The libretto is full of nasty knocks that cast a bad light on the pack of relatives. First they outdo each other in false mourning, after the discovery of the will Zita resignedly states “Who would ever have believed that when Buoso goes into the ground we would be crying real tears!”, and after the falsification of the will, the family quickly tries to snaffle the silver as they leave the house. Forzano's sympathies firmly lie on the side of Schicchi, for whom he takes sides at the end of the opera: “Tell me, ladies and gentlemen, if Buoso’s money could have had a better end than this. For this prank they sent me to hell, and so be it; but, with the permission of the great old man Dante, if you’ve been entertained this evening, allow me... extenuating circumstances.”

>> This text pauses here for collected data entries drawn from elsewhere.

Calculated properties

With SevenNet-l3i5 (machine-learned potential), we obtain for the barium titanium tin oxide Ba2TiSnO6 in P4/mmm (-3% (001) biaxial strain) an energy relative to the unstrained cell of 25.98 meV/atom and a mean in-plane stress, positive in tension of -10.56 GPa.

With PET-OMat-S (machine-learned potential), we obtain for layered perovskite SRO214 in I4/mmm (ε_[100] = -2%, uniaxial) an energy relative to the unstrained cell of 3.014 meV/atom and a uniaxial stress, positive in tension of -3.477 GPa.

Calculations on Ag3Cu3Sn2 in Pmm2 (+1.5% biaxial strain in the (001) plane) with DFT-PBEsol (remark: doubtful) yield an energy relative to the unstrained cell of 2.081 meV/atom.

With DFT-PBE, we obtain for the Mg-Pb compound MgPb in P4/mmm ((001) biaxial strain, ε_∥ = +3.6%, ε_⊥ = 0) (remark: doubtful) an energy relative to the unstrained cell of 17.52 meV/atom.

With PET-OMat-S (machine-learned potential), we obtain for the cerium silver copper germanide CeAgCuGe2 in I-4m2 (+0.5% (001) biaxial strain) an energy relative to the unstrained cell of 0.353 meV/atom and a mean in-plane stress, positive in tension of 0.597 GPa.

Calculations on trilithium nitride in P6/mmm (+1% (0001) biaxial strain) with DFT-PBE yield an energy relative to the unstrained cell of 1.017 meV/atom and a mean in-plane stress, positive in tension of 1.446 GPa.

With rev-vdW-DF2, we obtain for Hf2SSe3 in P3m1 (-2% (0001) biaxial strain) an energy relative to the unstrained cell of 9.462 meV/atom and a mean in-plane stress, positive in tension of -3.212 GPa.

Calculations on the mercury cadmium sulfide HgCdS2 in P6_3mc (+1.5% [0001]/[11-20] shear strain) with DFT-PBEsol yield an energy relative to the unstrained cell of 0.238 meV/atom and a shear stress of 0.206 GPa.

With DFT-PBEsol, we obtain for silicon(IV) oxide in Pna2_1 (ε_[001] = +0.8%, uniaxial) an energy relative to the unstrained cell of 0.172 meV/atom and a uniaxial stress, positive in tension of 0.486 GPa.

Calculations on a sheet of MoSSe (+2% biaxial strain in its plane) with DFT-PBE yield an energy relative to the unstrained cell of 11.11 meV/atom and a mean in-plane stress, positive in tension of 2.799 N/m.

Calculations on Zn2Cd2Se3Te in Pmm2 (+1.2% [001]/[010] shear strain) with Stillinger-Weber (force field) yield an energy relative to the unstrained cell of 0.412 meV/atom and a shear stress of 0.415 GPa.

With PET-MAD-S 1.6 (machine-learned potential), we obtain for B8N7P in Cm (ε_[100] = -1.6%, uniaxial) an energy relative to the unstrained cell of 4.272 meV/atom and a uniaxial stress, positive in tension of -13.27 GPa.

Calculations on the cadmium mercury telluride CdHg5Te6 in P31m (+1.5% [1-100]/[0001] shear strain) with MACE-MPA-0 (machine-learned potential) yield an energy relative to the unstrained cell of 0.289 meV/atom and a shear stress of 0.167 GPa.

Calculations on the Pt-Zn-Sn compound Pt6ZnSn in P4/mmm (ε_[001] = -1.2%, uniaxial) with PET-OMat-S (machine-learned potential) yield an energy relative to the unstrained cell of 0.679 meV/atom and a uniaxial stress, positive in tension of -1.113 GPa.

Calculations on stannite GaZn2CuS4 (ε_[001] = +1.5%, uniaxial) with DFT-PBEsol yield an energy relative to the unstrained cell of 0.797 meV/atom and a uniaxial stress, positive in tension of 0.944 GPa.

With PET-MAD-S 1.6 (machine-learned potential), we obtain for Zr2CSn MAX phase (ε_[11-20] = -0.8%, uniaxial) an energy relative to the unstrained cell of 0.722 meV/atom and a uniaxial stress, positive in tension of -1.563 GPa.

Calculations on the scandium gallium aluminum nitride ScGaAlN3 in I4mm (ε_[110] = -1.5%, uniaxial) with MACE-MPA-0 (machine-learned potential) yield an energy relative to the unstrained cell of 1.521 meV/atom and a uniaxial stress, positive in tension of -3.222 GPa.

With MACE-MPA-0 (machine-learned potential), we obtain for the Co-Pd compound Co5Pd3 in P-6m2 (+1% strain along the [0001] axis, no transverse cell relaxation) an energy relative to the unstrained cell of 1.164 meV/atom and a uniaxial stress, positive in tension of 2.865 GPa.

Calculations on Pt2AgCu5 in Cmmm (+1.5% biaxial strain in the (010) plane) with DFT-PBEsol yield an energy relative to the unstrained cell of 2.454 meV/atom and a mean in-plane stress, positive in tension of 2.173 GPa.

Calculations on a sheet of GaSe (-1.5% uniaxial strain in its plane, at right angles to a shortest lattice vector) with DFT-PBE yield an energy relative to the unstrained cell of 1.487 meV/atom and a uniaxial stress, positive in tension of -1.017 N/m.

With PET-OMat-S (machine-learned potential), we obtain for Na2TaNbO6 in P4/mmm (-4.5% uniaxial strain along [100], other dimensions held) an energy relative to the unstrained cell of 39.17 meV/atom and a uniaxial stress, positive in tension of -23.67 GPa.

Calculations on In2GaPAs2 in Imm2 (+1.5% biaxial strain in the (100) plane) with vdW-DF-C09 yield an energy relative to the unstrained cell of 4.350 meV/atom and a mean in-plane stress, positive in tension of 1.790 GPa.

Calculations on Ga3InSe3S in P3m1 ((0001) biaxial strain, ε_∥ = -2.4%, ε_⊥ = 0) with SevenNet-l3i5+D3(BJ) (machine-learned potential) yield an energy relative to the unstrained cell of 10.28 meV/atom and a mean in-plane stress, positive in tension of -2.872 GPa.

With SevenNet-0 (machine-learned potential), we obtain for In4PAsSb2 in R3m ((0001) biaxial strain, ε_∥ = +2%, ε_⊥ = 0) an energy relative to the unstrained cell of 6.570 meV/atom and a mean in-plane stress, positive in tension of 1.578 GPa.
Computed values

NbMo₂Rh in Ama2
functional: vdW-DF-cx
average DOS within approximately ±0.2 eV of the Fermi level: 1.218 states/eV per atom

TiTaNb₂Mo₄ in R3̄m, lattice parameters set to TiTaW₂Mo₄ values
functional: r2SCAN+rVV10
average DOS within approximately ±0.2 eV of the Fermi level: 0.875 states/eV per atom

Ge₃Si₂C in I4̄m2
functional: LDA
average DOS within approximately ±0.2 eV of the Fermi level: 0.054 states/eV per atom
VRH shear modulus G: 65.02 GPa
E_Hill: 159.6 GPa
elastic stiffness constant C11: 182.1 GPa
elastic stiffness constant C12: 41.92 GPa
elastic stiffness constant C13: 63.28 GPa

Heusler MnCo₂Sb in Fm3̄m
functional: HSEsol
average DOS within approximately ±0.2 eV of the Fermi level: 0.161 states/eV per atom
spin polarization near the Fermi level: 78.12 %
maximum atom-resolved spin moment: 3.816 μB

Rh₅Zn in P4/mmm
functional: r2SCAN
average DOS within approximately ±0.2 eV of the Fermi level: 1.210 states/eV per atom

Zr₂Nb₂CO₃ in Cmmm
functional: r2SCAN
average DOS within approximately ±0.2 eV of the Fermi level: 0.363 states/eV per atom

LaZr₂Zn in P4/mmm
functional: optB88-vdW
average DOS within approximately ±0.2 eV of the Fermi level: 0.727 states/eV per atom
⟨v_F⟩: 3.349 10⁵ m/s

SrRhSb in P6₃/mmc
functional: PBEsol
average DOS within approximately ±0.2 eV of the Fermi level: 0.853 states/eV per atom
ħω_p (directional average): 4.432 eV
unscreened plasma energy in the basal plane: 5.150 eV
intraband plasma frequency ω_p (E ∥ c): 2.425 eV
product of resistivity and electron mean free path, averaged over directions: 14.71 10⁻¹⁶ Ω m²
ab-plane ρ × λ: 11.68 10⁻¹⁶ Ω m²

CdZr₃N in Pmmm
functional: GAM
average DOS within approximately ±0.2 eV of the Fermi level: 0.622 states/eV per atom

HfZr3C in Pm-3m
functional: r2SCAN
average DOS within approximately ±0.2 eV of the Fermi level: 1.129 states/eV per atom
VRH shear modulus G: 61.49 GPa
E_Hill: 159.9 GPa
elastic stiffness constant C11: 211.2 GPa
elastic stiffness constant C12: 94.89 GPa
elastic stiffness constant C44: 63.79 GPa

Mn3FeAl4 in P4/mmm
functional: v2-sregTM
average DOS within approximately ±0.2 eV of the Fermi level: 0.577 states/eV per atom
spin polarization near the Fermi level: -52.20 %
maximum atom-resolved spin moment: 2.081 μB

WRu2Ag in Cmcm
functional: r2SCAN
average DOS within approximately ±0.2 eV of the Fermi level: 0.961 states/eV per atom

TiGaSi in Cmcm, [010] axis strained uniaxially by +1.6%
functional: HSE06
average DOS within approximately ±0.2 eV of the Fermi level: 0.368 states/eV per atom
strain-induced change in total energy: 2.019 meV/atom
longitudinal stress in uniaxial tension (+) or compression (−): 2.561 GPa

HfZnNiAl in F-43m
functional: LDA
average DOS within approximately ±0.2 eV of the Fermi level: 0.360 states/eV per atom
⟨v_F⟩: 6.132 10⁵ m/s

Hf2ZrRh in P4/mmm
functional: SG4
average DOS within approximately ±0.2 eV of the Fermi level: 0.905 states/eV per atom
⟨v_F⟩: 3.558 10⁵ m/s
VRH shear modulus G: 56.07 GPa
E_Hill: 147.6 GPa
elastic stiffness constant C11: 203.2 GPa
elastic stiffness constant C12: 119.2 GPa

Pt8Sn in I4/mmm
functional: LDA
average DOS within approximately ±0.2 eV of the Fermi level: 1.024 states/eV per atom

Zr5AlC2 in P-6m2
functional: WC
average DOS within approximately ±0.2 eV of the Fermi level: 0.445 states/eV per atom

MoZn2Al in P4/mmm, +4.5% shear strain between [100] and [001]
functional: r2SCAN+rVV10
average DOS within approximately ±0.2 eV of the Fermi level: 0.547 states/eV per atom
⟨v_F⟩: 3.796 10⁵ m/s
strain-induced change in total energy: 10.19 meV/atom
tangential stress: 5.080 GPa

Cu₆BSn₂ in Fm3̄m
functional: AM05
remark: doubtful
average DOS within approximately ±0.2 eV of the Fermi level: 0.343 states/eV per atom

HfPtNi₂ in P4/mmm
functional: HSE06
average DOS within approximately ±0.2 eV of the Fermi level: 0.199 states/eV per atom
⟨v_F⟩: 3.488 10⁵ m/s
VRH shear modulus G: 100.2 GPa
E_Hill: 259.5 GPa
elastic stiffness constant C11: 339.0 GPa
elastic stiffness constant C12: 156.0 GPa

Ti₄IrAu in P4/mmm, lattice parameters set to Ti₄IrCu values
functional: LDA
average DOS within approximately ±0.2 eV of the Fermi level: 0.495 states/eV per atom

Sc₂ZrTe₄ in Cmmm
functional: HSE12
average DOS within approximately ±0.2 eV of the Fermi level: 0.437 states/eV per atom

Hf2PdIr in Fm-3m, on the lattice of Hf2MnIr
functional: r2SCAN+rVV10
average DOS within approximately ±0.2 eV of the Fermi level: 0.685 states/eV per atom

Ga₂PSb in P3m1, [11̄00] axis strained uniaxially by -1%
functional: optB88-vdW
average DOS within approximately ±0.2 eV of the Fermi level: 0.040 states/eV per atom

- Pa2Np2S7 (space group Cm): r²SCAN shifted to the HSE06 gap refractive index at long wavelengths 4.10, electronic permittivity 16.8, refractive index at 589 nm 2.74, birefringence at long wavelengths 1.216, birefringence at 589 nm 0.612, onset of direct absorption at 1 per μm 0.63 eV
- Cs2ZnSnCl6 (space group Fm-3m): r²SCAN+rVV10 shifted to the HSE06 gap refractive index at long wavelengths 1.97, electronic permittivity 3.86, refractive index at 589 nm 2.06, Abbe number 12, onset of direct absorption at 1 per μm 3.49 eV, calculated onset above band gap 0.82 eV
- Rb2NaMoF6 (space group Fm-3m): r²SCAN+U shifted to the HSE06 gap refractive index at long wavelengths 1.52, electronic permittivity 2.31, refractive index at 589 nm 1.53, Abbe number 71, onset of direct absorption at 1 per μm 7.89 eV, calculated onset above band gap 3.40 eV
- KCoIO6 (space group P312): r²SCAN shifted to the HSE06 gap refractive index at long wavelengths 1.95, electronic permittivity 3.81, refractive index at 589 nm 2.03, birefringence at long wavelengths 0.219, birefringence at 589 nm 0.266, Abbe number 16
- C11H7N5 (space group Cc): r²SCAN+rVV10 shifted to the HSE06 gap refractive index at long wavelengths 1.90, electronic permittivity 3.63, refractive index at 589 nm 1.99, birefringence at long wavelengths 0.642, birefringence at 589 nm 0.765, Abbe number 13
- Hg3CdS4 (space group Pmn21): r²SCAN+rVV10 shifted to the HSE06 gap refractive index at long wavelengths 2.74, electronic permittivity 7.49, refractive index at 589 nm 2.69, birefringence at long wavelengths 0.023, birefringence at 589 nm 0.026, onset of direct absorption at 1 per μm 0.91 eV
- Rb3KAg2Sb2 (space group Pm): r²SCAN+rVV10 shifted to the HSE06 gap refractive index at long wavelengths 2.60, electronic permittivity 6.74, refractive index at 589 nm 3.29, birefringence at long wavelengths 0.437, birefringence at 589 nm 0.802, onset of direct absorption at 1 per μm 2.24 eV
- Sn2P2O7 (space group P-1): r²SCAN+rVV10 shifted to the HSE06 gap refractive index at long wavelengths 1.83, electronic permittivity 3.36, refractive index at 589 nm 1.88, birefringence at long wavelengths 0.086, birefringence at 589 nm 0.107, Abbe number 26
- Cs2KRhF6 (space group Fm-3m): r²SCAN shifted to the HSE06 gap refractive index at long wavelengths 1.56, electronic permittivity 2.43, refractive index at 589 nm 1.57, Abbe number 69, onset of direct absorption at 1 per μm 7.82 eV, calculated onset above band gap 3.18 eV
- Cs4Na2BiAs (space group P-6m2): r²SCAN shifted to the HSE06 gap + SOC refractive index at long wavelengths 2.85, electronic permittivity 8.12, refractive index at 589 nm 2.56, birefringence at long wavelengths 0.187, birefringence at 589 nm 0.114, onset of direct absorption at 1 per μm 0.81 eV
- K2CeUN4 (space group P2/m): r²SCAN shifted to the HSE06 gap + SOC refractive index at long wavelengths 2.42, electronic permittivity 5.83, refractive index at 589 nm 2.57, birefringence at long wavelengths 0.519, birefringence at 589 nm 0.636, onset of direct absorption at 1 per μm 2.89 eV
- Ce2ThO6 (space group Immm): r²SCAN shifted to the HSE06 gap refractive index at long wavelengths 2.29, electronic permittivity 5.24, refractive index at 589 nm 2.40, birefringence at long wavelengths 0.005, birefringence at 589 nm 0.004, Abbe number 14
- PdTeO3 (space group C2/m): r²SCAN+rVV10 shifted to the HSE06 gap refractive index at long wavelengths 2.53, electronic permittivity 6.41, refractive index at 589 nm 2.71, birefringence at long wavelengths 0.277, birefringence at 589 nm 0.303, onset of direct absorption at 1 per μm 2.93 eV
- La4Rh4O11 (space group Pm): r²SCAN shifted to the HSE06 gap refractive index at long wavelengths 5.00, electronic permittivity 25.0, refractive index at 589 nm 2.94, birefringence at long wavelengths 4.377, birefringence at 589 nm 1.086, onset of direct absorption at 1 per μm 0.52 eV
- RbCuCl2 (space group R-3m): r²SCAN+rVV10 shifted to the HSE06 gap refractive index at long wavelengths 1.50, electronic permittivity 2.25, refractive index at 589 nm 1.52, birefringence at long wavelengths 0.079, birefringence at 589 nm 0.082, Abbe number 39
- Co2O3 (space group R-3c): r²SCAN+U shifted to the HSE06 gap refractive index at long wavelengths 2.65, electronic permittivity 7.01, refractive index at 589 nm 2.81, birefringence at long wavelengths 0.070, birefringence at 589 nm 0.091, Abbe number 13
- CaMgBiI (space group R-3m): r²SCAN+rVV10 shifted to the HSE06 gap refractive index at long wavelengths 2.67, electronic permittivity 7.13, refractive index at 589 nm 3.11, birefringence at long wavelengths 0.058, birefringence at 589 nm 0.214, onset of direct absorption at 1 per μm 2.26 eV
- CsYZn2Cl8 (space group R-3): r²SCAN+rVV10 shifted to the HSE06 gap refractive index at long wavelengths 1.75, electronic permittivity 3.05, refractive index at 589 nm 1.77, birefringence at long wavelengths 0.011, birefringence at 589 nm 0.012, Abbe number 41
- C22H16Cd3N30S6 (space group P-1): r²SCAN+rVV10 shifted to the HSE06 gap refractive index at long wavelengths 1.80, electronic permittivity 3.25, refractive index at 589 nm 1.84, birefringence at long wavelengths 0.148, birefringence at 589 nm 0.161, Abbe number 29
- LiFeF3 (space group P21/m): r²SCAN+U shifted to the HSE06 gap refractive index at long wavelengths 1.48, electronic permittivity 2.19, refractive index at 589 nm 1.49, birefringence at long wavelengths 0.025, birefringence at 589 nm 0.026, Abbe number 69
- Li4BeBr6 (space group Cc): r²SCAN+rVV10 shifted to the HSE06 gap refractive index at long wavelengths 1.74, electronic permittivity 3.02, refractive index at 589 nm 1.77, birefringence at long wavelengths 0.003, birefringence at 589 nm 0.004, Abbe number 40
- PuBr2Cl2 (space group Cmmm): r²SCAN+rVV10 shifted to the HSE06 gap refractive index at long wavelengths 2.02, electronic permittivity 4.07, refractive index at 589 nm 2.18, birefringence at long wavelengths 0.209, birefringence at 589 nm 0.315, onset of direct absorption at 1 per μm 2.42 eV
- YFeO4 (space group I41/amd): r²SCAN+U shifted to the HSE06 gap refractive index at long wavelengths 2.46, electronic permittivity 6.04, refractive index at 589 nm 3.65, birefringence at long wavelengths 0.460, birefringence at 589 nm 1.074, onset of direct absorption at 1 per μm 2.00 eV
- LaMnO4 (space group P21/c): r²SCAN+U shifted to the HSE06 gap refractive index at long wavelengths 2.15, electronic permittivity 4.62, refractive index at 589 nm 2.24, birefringence at long wavelengths 0.166, birefringence at 589 nm 0.207, Abbe number 15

For Gianni Schicchi, Puccini chose a musical language – almost radical by his standards – full of dissonances and harsh, unmelodic passages; the style of the work is more unconventional and characterised by more diverse influences than those of his earlier periods. Yet he still uses recurring motifs in this opera to characterise roles, situations and moods. For instance, we hear the mourning motif at the beginning, peppered with exaggerated and above all dishonest sighs from the relatives present. Schicchi's motif is first introduced by Rinuccio when he conceives the idea of asking him for advice; it returns when the protagonist knocks on the door. Puccini's sympathies become clear through his choice of keys. While bright major keys dominate the score around Gianni Schicchi, Lauretta and Rinuccio, the hypocrisy of the Donatis is often expressed through subdued minor keys. The composer emphasises the contrasts between the clashing characters by placing the musically sharp and harsh motifs of the devious Donatis in stark contrast to the lyrical and romantic sound world of the lovers, Rinuccio and Lauretta.

As such, the aria “O mio babbino caro” – the veritable tearjerker better known than the entire opera thanks to its presence in commercials and films – offers the full dose of melodic heartbreak. Lauretta cunningly manipulates her father Gianni Schicchi – and the audience along with him – by means of operatic melodrama taken to extremes. Whether Puccini simply could not resist the temptation to compose a (box-office) hit in ideal record length, or whether he deliberately wanted to create a tongue-in-cheek parody of the sometimes completely absurd and naïve emotional world of opera with this aria, remains anyone's guess. For whatever reason, emotional blackmail never sounded more beautifully than in Lauretta's declaration, sweetly accompanied by the strings, that she was willing to die in the Arno if she was not allowed to marry Rinuccio.